In Conversation with Swiss Chef Ralph Schelling
What Swiss cooking can borrow from Japan, Uva Americana, and more
Anyone who knows me knows that I could talk about food for … hours. So when I was thinking about whom to interview next, I selfishly picked Ralph Schelling, a young Swiss celebrity chef. Alexandra and I discovered Ralph through his column at Monocle Magazine and look forward to his recipes that regularly appear in Monocle’s weekend newsletters. A few favorites are his carrot cake, cornbread with gruyere, and baked plums with orange and mascarpone ginger crunch.


Ralph’s official bio captures the breadth of his culinary abilities, from working with Horst Petermann in the Küsnacht Kunststuben and Andreas Caminada’s team at Schloss Schauenstein, to stints at El Bulli in Spain and Ryugin in Tokyo. His connection to food and cooking started so young that when he was eight-years old and in the Swiss equivalent of the Boy Scouts, he was given the nickname “Moulinex,” after the food chopping appliance, and worked in the troupe’s kitchen.

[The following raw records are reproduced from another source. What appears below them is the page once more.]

Estimates for ideal, clean interfaces

Formula, Functional, Remark, Interfacial work of separation [J/m2]
orthorhombic SrSn (010)/hexagonal TiB2 (10-12) junction, estimated r2SCAN+rVV10, -, 1.64
cubic LaRu2 (110)/rhombohedral Bi (01-12) junction, estimated r2SCAN+rVV10, -, 2.25
trigonal Ta2C (01-11)/hexagonal Ni3N (10-11) junction, estimated r2SCAN+rVV10, -, 4.55
cubic SrMg (100)/tetragonal Sr2Nb5O9 (001) junction, estimated r2SCAN+rVV10, -, 2.4
orthorhombic CoGe2 (110)/tetragonal FePt (101) junction, estimated r2SCAN+rVV10, -, 3.11
fcc Pt (111)/cubic Mo3Ge (111) junction, estimated r2SCAN+rVV10, -, 4.97
interface between CoAl (110) and HfSi2 (111), estimated r2SCAN+rVV10, "this method has passed no lab check, and failed one on pairs that react", 3.18
monoclinic SrAl4O7 (001)/cubic antiperovskite Ca3PN (110) junction, estimated r2SCAN+rVV10, -, 1.51
interface between Rh (111) and MoO2 (−101), estimated r2SCAN+rVV10, "this method has passed no lab check, and failed one on pairs that react", 1.87
cubic YbHg (110)/tetragonal Hf3Ge (100) junction, estimated r2SCAN+rVV10, -, 2.43
rhombohedral Sb (0001)/cubic YH2 (111) junction, estimated r2SCAN+rVV10, -, 0.82
R32 Ni3Se2(11-20) on Pm-3m LaPd3(111), estimated r2SCAN+rVV10, -, 2.76
orthorhombic SrRuO3 (010)/cubic MgSe (100) junction, estimated r2SCAN+rVV10, this method failed a lab check: work of separation, 1.62
tetragonal SnO2 (100)/tetragonal Sr3Ti2O7 (001) junction, estimated r2SCAN+rVV10, -, 0.78
D022 NbGa3 (001)/tetragonal FePt (001) junction, estimated r2SCAN+rVV10, -, 5.16
Cmcm HfSi2(010) on P42/mnm SnO2(100), estimated r2SCAN+rVV10, this method failed a lab check: work of separation, 3.44
P-3m1 Ti2O(01-11) on I4/mmm In(101), estimated r2SCAN+rVV10, -, 2.06
interface between Rh (001) and TiSi (210), estimated r2SCAN+rVV10, "this method has passed no lab check, and failed one on pairs that react", 4.99
cubic V3Sn (100)/CsCl-type YbPd (110) junction, estimated r2SCAN+rVV10, -, 2.58
interface between V (110) and Mo-terminated Mo3Si (110), estimated r2SCAN+rVV10, "this method has passed no lab check, and failed one on pairs that react", 5.35
Fm-3m Pd(110) on Pmn21 Cu2ZnSiS4(010), estimated r2SCAN+rVV10, this method failed a lab check: work of separation, 1.6
cubic MgAu (111)/orthorhombic Pd3Te2 (110) junction, estimated r2SCAN+rVV10, -, 1.99
fcc Pd (100)/tetragonal Ta3B2 (111) junction, estimated r2SCAN+rVV10, -, 5.08
tetragonal Mo2B (001)/CsCl-type TbZn (100) junction, estimated r2SCAN+rVV10, -, 3.93
B2 VTc (100)/pyrochlore La2Sn2O7 (100) junction, estimated r2SCAN+rVV10, this method failed a lab check: work of separation, 3.1
fcc Pt (100)/tetragonal LaCuOS (001) junction, estimated r2SCAN+rVV10, this method failed a lab check: work of separation, 2.67
C49 ZrSi2 (010)/rhombohedral Bi2Te3 (0001) junction, estimated r2SCAN+rVV10, this method failed a lab check: work of separation, 1.36
Cmc21 Zn2PN3(100) on P21/m TiS3(101), estimated r2SCAN+rVV10, -, 0.41
c-BN (100)/rhombohedral Sb2Te2Se (0001) junction, estimated r2SCAN+rVV10, -, 0.43
monoclinic MoO2 (010)/L12 HfIr3 (111) junction, estimated r2SCAN+rVV10, -, 2.9
orthorhombic RuB2 (110)/rhombohedral B6As (01-12) junction, estimated r2SCAN+rVV10, this method failed a lab check: work of separation, 3.37
fcc Al (111)/hexagonal MoC (10-10) junction, estimated r2SCAN+rVV10, -, 3.77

These calculated values have been blurred a little, so none is exact

formula  space group  system  theory  remark  result
ZB InP  -  Zn in place of one In atom beside P replacing an In atom  approximate HSE06  -  CBM-referenced depth of ε(0/-1) 0.41 eV
wurtzite AlN  -  first-neighbour pair formed by a vacancy left by a missing N atom and the Hf-on-Al substitution  approximate HSE06  Hf_Al–v_N(+4) may not be converged; at or just beyond a band edge in HSE06  +4/+3 thermodynamic level below the CBM 5.73 eV
4H-SiC  -  C_Si-H_i pair  approximate HSE06  -  transition level below conduction band (+1/0) 1.62 eV
crystalline InGaZnO4, with Ga and Zn ordered in rows  -  F interstitial beside Al in place of one Ga atom  approximate HSE06  Al_Ga–F_i(+1) can rearrange into a lower defect; Al_Ga–F_i can rearrange into a lower defect  +2/+1 level below the conduction band minimum 2.73 eV
monoclinic HfO2  -  niobium atom occupying a hafnium site paired with silicon at a hafnium site  approximate HSE06  -  energy of the -1/-2 transition below the conduction band bottom 0.78 eV
zinc-blende GaAs  F-43m  nearest-neighbour configuration of In on the Ga sublattice and the Si-on-As substitution  approximate HSE06  In_Ga–Si_As(0) may not be converged  CBM-referenced depth of ε(0/-1) 1.6 eV
quartz (SiO2)  P3221  gallium in place of one silicon atom next to hafnium on the silicon site  approximate HSE06  Ga_Si–Hf_Si(+1) has rearranged away from the named sites; Ga_Si–Hf_Si(0) has rearranged away from the named sites; the host may rearrange around Ga_Si–Hf_Si(+1)  transition level below conduction band (+1/0) 7.31 eV
sapphire (Al2O3)  -  Zr-on-Al substitution adjacent to Cl substituting for O  approximate HSE06  -  E_C − ε(+2/+1) 2.56 eV
rutile TiO2  -  single Mg atom replacing Ti next to one Al atom in place of a host Ti atom  approximate HSE06  sensitive to the host's soft mode  CBM-referenced depth of ε(0/-3) 2.68 eV
cubic diamond (C)  -  complex of the C vacancy and a missing C atom  approximate HSE06  -  charge transition level (0/-1) below the conduction band minimum 3.07 eV
diamond cubic Si  -  S_Si-Se_Si complex  approximate HSE06  -  CBM-referenced depth of ε(+1/0) 0.37 eV
wurtzite GaN  -  Cd on the Ga sublattice next to a single Sn atom replacing Ga  approximate HSE06  -  +1/0 thermodynamic level below the CBM 3.12 eV
β-Ga2O3  -  extra, interstitial H atom  approximate HSE06  at or just beyond a band edge in HSE06  depth of the +1/-1 level below the CBM -0.33 eV
h-BN  P63/mmc  O on N's site next to O on N's site  approximate HSE06  -  transition level below conduction band (+1/0) 1.9 eV
zinc-blende ZnTe  -  1NN complex of the V_Zn defect with the H interstitial  approximate HSE06  -  distance of the 0/-1 level below the conduction band 2.39 eV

Surrogate-model predictions

I4/mcm Ta5Si3(110) on Pm-3m Pd3Sn(110) by estimated r2SCAN+rVV10 => work of separation 3.95 J/m²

Estimates for ideal, clean interfaces

ML-estimated r2SCAN+rVV10 gives Fd-3m YPt2(111) on P6/mmm ThNi2(10-11) an interfacial work of separation of 3.3 J m⁻². ML-estimated r2SCAN+rVV10 predicts that Cmc21 Ca3Ti2O7(100) on Fm-3m Rb2S(110) has an interfacial work of separation of 0.4 J m⁻². ML-estimated r2SCAN+rVV10 predicts that I4/mmm NbGa3(001) on P63/mmc Mg(0001) has an interfacial work of separation of 2.2 J m⁻². ML-estimated r2SCAN+rVV10 predicts that Ce(001)/NbN(110) (remark: this method has passed no lab check, and failed one on pairs that react) has an interfacial work of separation of 3.5 J m⁻². ML-estimated r2SCAN+rVV10 gives RbTmS2(10-14) deposited on BaTe3(100) an interfacial work of separation of 0.4 J m⁻². ML-estimated r2SCAN+rVV10 predicts that Be(0001)/TiSi(210) (remark: this method has passed no lab check, and failed one on pairs that react) has an interfacial work of separation of 2.7 J m⁻². ML-estimated r2SCAN+rVV10 predicts that V3Sn(100) deposited on Tc(0001) has an interfacial work of separation of 4.4 J m⁻². ML-estimated r2SCAN+rVV10 gives SrPd2(110) deposited on TlF(100) (remark: this method failed a lab check: work of separation) an interfacial work of separation of 1 J m⁻². ML-estimated r2SCAN+rVV10 predicts that Ba2In2O5(100) deposited on ZnSnAs2(100) has an interfacial work of separation of 3.1 J m⁻². ML-estimated r2SCAN+rVV10 predicts that TaN(11-20) (P-6m2) deposited on PbClF(001) (remark: this method failed a lab check: work of separation) has an interfacial work of separation of 1.2 J m⁻². ML-estimated r2SCAN+rVV10 predicts that Pd7Se2(10-1) deposited on LiCl(100) (remark: this method failed a lab check: work of separation) has an interfacial work of separation of 0.5 J m⁻². ML-estimated r2SCAN+rVV10 predicts that P-3m1 SiTe2(10-10) on Fd-3m LiGa(111) has an interfacial work of separation of 1.4 J m⁻². ML-estimated r2SCAN+rVV10 predicts that P4/mbm Mo3B2(201) on I41md NbAs(001) has an interfacial work of separation of 4.6 J m⁻². ML-estimated r2SCAN+rVV10 gives ZnSe(110) deposited on BaZrN2(001) an interfacial work of separation of 0.6 J m⁻². ML-estimated r2SCAN+rVV10 predicts that InGaAs2(112) [zincblende (110)] deposited on Cu2ZnSiTe4(110) has an interfacial work of separation of 0.7 J m⁻². ML-estimated r2SCAN+rVV10 gives Zr(0001)/polar orthorhombic hafnia-structured ZrO2(110) (remark: this method failed a lab check: a work of adhesion's change between two substrates) an interfacial work of separation of 2.5 J m⁻².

Going into the conversation, I was eager to hear his perspective on Swiss culinary traditions and how those traditions might be changing. “Switzerland is not anymore but we were very poor, and a lot of our food is potatoes and cheese – heavy food.” He went on to say that while Switzerland has changed economically, the food has been consistent. There’s room for innovation – his gnocchis are made with “mountain potatoes” and his fondue with leeks sounds outrageously delicious – but the heart of these dishes is still simplicity.